TBH, I think the sentiment is nice, leveraging a pre-existing community to materially help others is actually cool. I don't think it deserves dunking.
The Cybertruck obsession and common sense that's detached from reality is obviously concerning, but I ain't gonna dunk on someone for being well intentioned and stupid.
Cybertruck battery is around 123 kilowatt hours. Your average fridge takes 4 kilowatt hours over the course of a day.
Theoretically one cybertruck with enough extension cords and splitters, could power a handful of fridges for a couple days. Power fans or small AC units. And still have enough to get back to it charging station.
It's better than nothing, but you're also adding to the burden of rescue workers in the area. They already have to feed and take care of the residents, they don't want to have to take care of people providing mobile batteries.
If you live within a couple dozen miles of the affected areas it might be useful. Any farther than that and you're just going to be a burden.
There's a dozen organizations already set up to do exactly that the guy would just have to detach himself from his identity of cyber truck owner for 10 seconds and he could actually help.
Feels like its just consumerist quick-fix nonsense. Even - hypothetically speaking - if you could get a hundred of these clumsy fire-prone death traps into Ashville and hooked up to the grid, why would you not do this with portable generators designed to provide power instead of a bunch of vehicles that would exhaust half their charge just reaching the location.
It reminds me of Musk's own brand of grandstanding. "Don't worry, we're going to invent a personal submarine to save some trapped cave divers! Don't worry, we're going to build tunnels all through the bedrock of your neighborhood to provide mass transit! Don't worry, we're going to end censorship once I buy Twitter and rebrand it The Everything App."
The Cybertruck obsession and common sense that's detached from reality is obviously concerning
It's not the obsession with your toy truck so much as the endless self-promotion and hustler-inspired consumerism. This could have been anything properly branded and promoted - electric trucks, cryptocurrency, Rick & Morty surplus apparel - and you'd have guys like this insisting it was a panacea. Just whatever's trending on social media.
"Hey, maybe Chappell Roan and Moo Deng can hold a benefit concert" sure to fill the space soon enough.
Everyone of them convinced they know more than anybody else there as they drive into moving water of unknown depth and become another person needing to be rescued.

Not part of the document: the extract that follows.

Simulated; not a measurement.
{"formula": "Rh2MnSn", "space_group": "Fm-3m", "property": "a structure, formation energy and energy above competing phases from up to four learned potentials", "method": {"name": "a look by learned potentials, starting from the crystal as relaxed in r²SCAN", "program": "UPET 0.3.1; MACE 0.3.16; ASE 3.30", "run_in": "the learned potential PET-OMATPES", "as_run": ["Learned potentials relaxed the crystal again, with its symmetry kept, so the structure and all values here come from their relaxations and not from DFT's. They give no moments and no gap. This is PET-OMATPES's structure."], "in_general": "Up to four learned potentials, and not DFT, relax the crystal, its elements and its likeliest competing phases: PET-MAD 1.6 and PET-OMATPES, which learned r²SCAN, and PET-OMat and MACE-MPA-0, which learned PBE. The first that suits it gives the values. None has dispersion or tells magnetic orders apart. For nine in ten dense, nonmagnetic crystals, volume was within 1% of r²SCAN's, and energy above competing phases within 25 meV per atom. ASE relaxes each structure, and our own scripts compare their energies. A gas is taken as a solid, with a fixed correction to r²SCAN's gas in the potentials that learned that functional.", "caveats": ["In our tests against r²SCAN, PET-OMATPES's formation energies were typically 0.05 eV too low for each Mn (with a scatter of 0.07)."]}, "notes": ["potential | learned from | space group | volume (Å³ per atom) | formation energy (eV per atom) | height above the lowest mixture (meV per atom)", "In our tests against r²SCAN, PET-OMATPES's formation energies were typically 0.05 eV too low for each Mn (with a scatter of 0.07).", "Fixed settings of the potentials' relaxations of a crystal and its competing phases, unless a run says otherwise: BFGS moves the atoms and the cell together, in steps of up to 0.15 Å, until the forces are under 0.003 eV/Å or ten energies in a row lie within 0.04 meV per atom. It stops after 300 steps, or fewer in a cell of over 20 atoms, and has then settled only if its energy moved by under 2 meV per atom in the last fifth of those steps."], "caution": "Some of these results are doubtful; see the notes after them.", "structure": {"cell": {"a": 6.253}, "sites": [["Rh", "8c", 0.25, 0.25, 0.25], ["Mn", "4a", 0, 0, 0], ["Sn", "4b", 0.5, 0.5, 0.5]], "relaxed_in": "r²SCAN", "starting_structure": "a measured one from the Crystallography Open Database"}, "values": {"volume_in_a_learned_potential_at_its_own_relaxed_structure_in_Å³_per_atom": 15.35, "formation_energy_in_a_learned_potential_at_its_own_relaxed_structures_in_eV_per_atom": -0.626, "energy_above_competing_phases_in_a_learned_potential_at_its_own_relaxed_structures_in_meV_per_atom": -79}, "notes_on_the_results": {"notes": ["Learned potentials relaxed the crystal again, with its symmetry kept, so the structure and all values here come from their relaxations and not from DFT's. They give no moments and no gap. This is PET-OMATPES's structure.", "Relaxed Rh₂MnSn: space group Fm-3m, 4 atoms in the primitive cell, 15.35 Å³ per atom, 10.26 g/cm³", "{\"group\": \"Fm-3m\", \"cell\": {\"a\": 6.262}, \"sites\": [[\"Rh\", \"8c\", 0.25, 0.25, 0.25], [\"Mn\", \"4a\", 0, 0, 0], [\"Sn\", \"4b\", 0.5, 0.5, 0.5]]}", "Neighbours: Rh has 4 Sn at 2.71 Å, 4 Mn at 2.71 Å and 6 Rh at 3.13 Å. Mn has 8 Rh at 2.71 Å and 6 Sn at 3.13 Å. Sn has 8 Rh at 2.71 Å and 6 Mn at 3.13 Å.", "PET-OMATPES | r²SCAN | Fm-3m | 15.35 | −0.626 | −79", "PET-OMat | PBE | Fm-3m | 15.57 | −0.407 | −65", "MACE-MPA-0 | PBE | Fm-3m | 15.64 | −0.451 | −75", "Each potential's energies are on its own scale. It relaxed the elements too, and the listed phases that were likeliest to compete: 4 compounds of other formulas. In PET-OMATPES the energy above these competing phases is −79 meV per atom, which is the height above the mixture.", "PET-MAD is left out, since it learned from calculations without spin. Given the above, the following numbers count as no result, and can be far off. PET-MAD gave a volume of 14.57 Å³ per atom, a formation energy of 0.088 eV per atom and a height of 338 meV per atom above the lowest mixture.", "In PET-OMATPES, PET-OMat and MACE-MPA-0, the lowest mixture is 67% Mn₃Rh₄Sn (from our own calculations, space group I4/mmm) and 33% RhSn (structure by analogy, space group Pnma), by atoms. In PET-MAD, it is 50% RhSn (structure by analogy, space group Pnma), 25% elemental Mn (space group I-43m) and 25% elemental Rh (space group Fm-3m), by atoms.", "Relaxing the crystal took 2 steps in PET-OMATPES (from PET-OMat's result), 2 steps in PET-OMat and 3 steps in MACE-MPA-0."]}, "run_times": {"this_calculation": ["The learned potentials MACE-MPA-0, PET-MAD, PET-OMat and PET-OMATPES, relaxation in each, 11 runs: from 15 s (4 atoms) to 31 s (8 atoms) on 4 vCPUs, summing to 4.3 min."]}}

Does it really help much for your house to have power for an hour if you're counting on a cybertruck owner to act as an electrician and not fry your wiring and then leave his truck dead, blocking your driveway?
Assuming you arrived with a full charge, you could definitely provide rudimentary power for a couple homes for a day or two.
Seeing how these things like to catch fire after they are submerged, I would be very worried about taking them into a flooded disaster area.
Residents of Asheville with an electric car can hook their stuff up to it, they should be sharing it with their neighbors, but I'm not sure driving from California is going to be much help.
Great now on top of everybody else we've got dozens of dumbasses stuck in ditches and flooded parking lots insisting they get rescued first or else "their father's will hear of this"
The electronics bay is depressed inside the hood and poorly waterproofed, so water accumulates in the control electronics and the results are pretty random and pretty bad.